Even against the likes of Idaho State, Bo Ryan’s brand of basketball is rarely pretty.

The University of Wisconsin men’s basketball team squeaked by the Bengals last night despite shooting just 22.7 percent from beyond the arc and 37.7 percent overall.

“We stuck it out,” senior Marcus Landry said. “We ended up on the left hand side, but like [Jason Bohannon] was saying, we have got to get a lot better. We have to focus on the things that we can get better at.”

UW’s seventh win of the season came by the virtue of strong rebounding and out-hustling the Bengals.

In other words, typical Badger basketball.

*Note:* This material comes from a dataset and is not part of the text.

1. bare C54-TiSi2(001), surface Ti atom (bonded to 8 Si, and to C of the adsorbate; 0.1 Å below the adsorbate-free surface's top heavy atom) beside reacted GaMe3 (split into C2H6Ga (on Si and Ti) and CH3 (on Si and Ti)), coverage 0.64 per nm²: r2SCAN+rVV10 (remark: the thin slab distorts; the surface is metastable, as it has a lower form; other products may be lower) shortest Ti–Si bond length 2.54 Å, maximum bond distance r_max(Ti–Si) 2.96 Å, r(Ti_surf–C_ads) 2.70 Å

“You win games by rebounding the ball better than we did tonight,” Idaho State head coach Joe O’Brien said. “Fifteen offensive rebounds is unacceptable.”

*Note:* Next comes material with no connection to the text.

First-principles data

Compound & Space group & Method & Density of states within about 0.4 eV of the Fermi level [states/eV per atom] \\
\hline
V5W2N7 & P-6m2 & SCAN & 0.333 \\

Ryan’s team finished with a 33-26 rebounding advantage, including 15 offensive rebounds to the Bengals’ five. Part of the Badgers’ advantage can be attributed to the ISU zone, a defense O’Brien’s team rarely plays.

“I just don’t think we were doing a very good job of blocking out,” O’Brien said. “It’s harder to block out in a zone than it is man-to-man. Every coach will tell you that, but we have played enough zone in our basketball career that at least we can make an attempt, and I didn’t think we made an attempt to put bodies on people in close.”

UW was led by senior Joe Krabbenhoft with nine rebounds, while Landry and sophomore Jon Leuer chipped in eight and seven, respectively. Considering the Badgers were outrebounded by one against Marquette on Saturday, the turnaround on the boards shows significant improvement.

“That was huge,” Krabbenhoft said about the rebound discrepancy. “I thought we did a great job. Marcus really set the tone, and Jon came off the bench and had some nice offensive rebounds.”

Contributing to the advantage on the boards was a newfound aggressiveness in the second half. After shooting 15 3-pointers in the first half, the Badgers only shot seven after halftime, instead choosing to feed the ball into the post.

“Just improvements made at halftime,” Krabbenhoft said. “We try to do that every game, and if you count the post touches in the first half, we had to have doubled it.

“That is our mindset; inside-out, and I thought we did a better job of that in the second half.”

Though UW rebounded the ball well throughout the game, Ryan called a timeout 1:38 into the second half noticeably upset with his team. Ryan said the timeout was used simply to emphasize the importance of hustling.

“I didn’t say anything; I just wanted a timeout,” Ryan said. “It was just a little adjustment we had to make. Two times a ball was on the floor, and a white jersey didn’t dive on it. You can’t play for me. Those kind of guys can’t play for me.”

According to Krabbenhoft, from that point on the Badgers played with a new sense of urgency.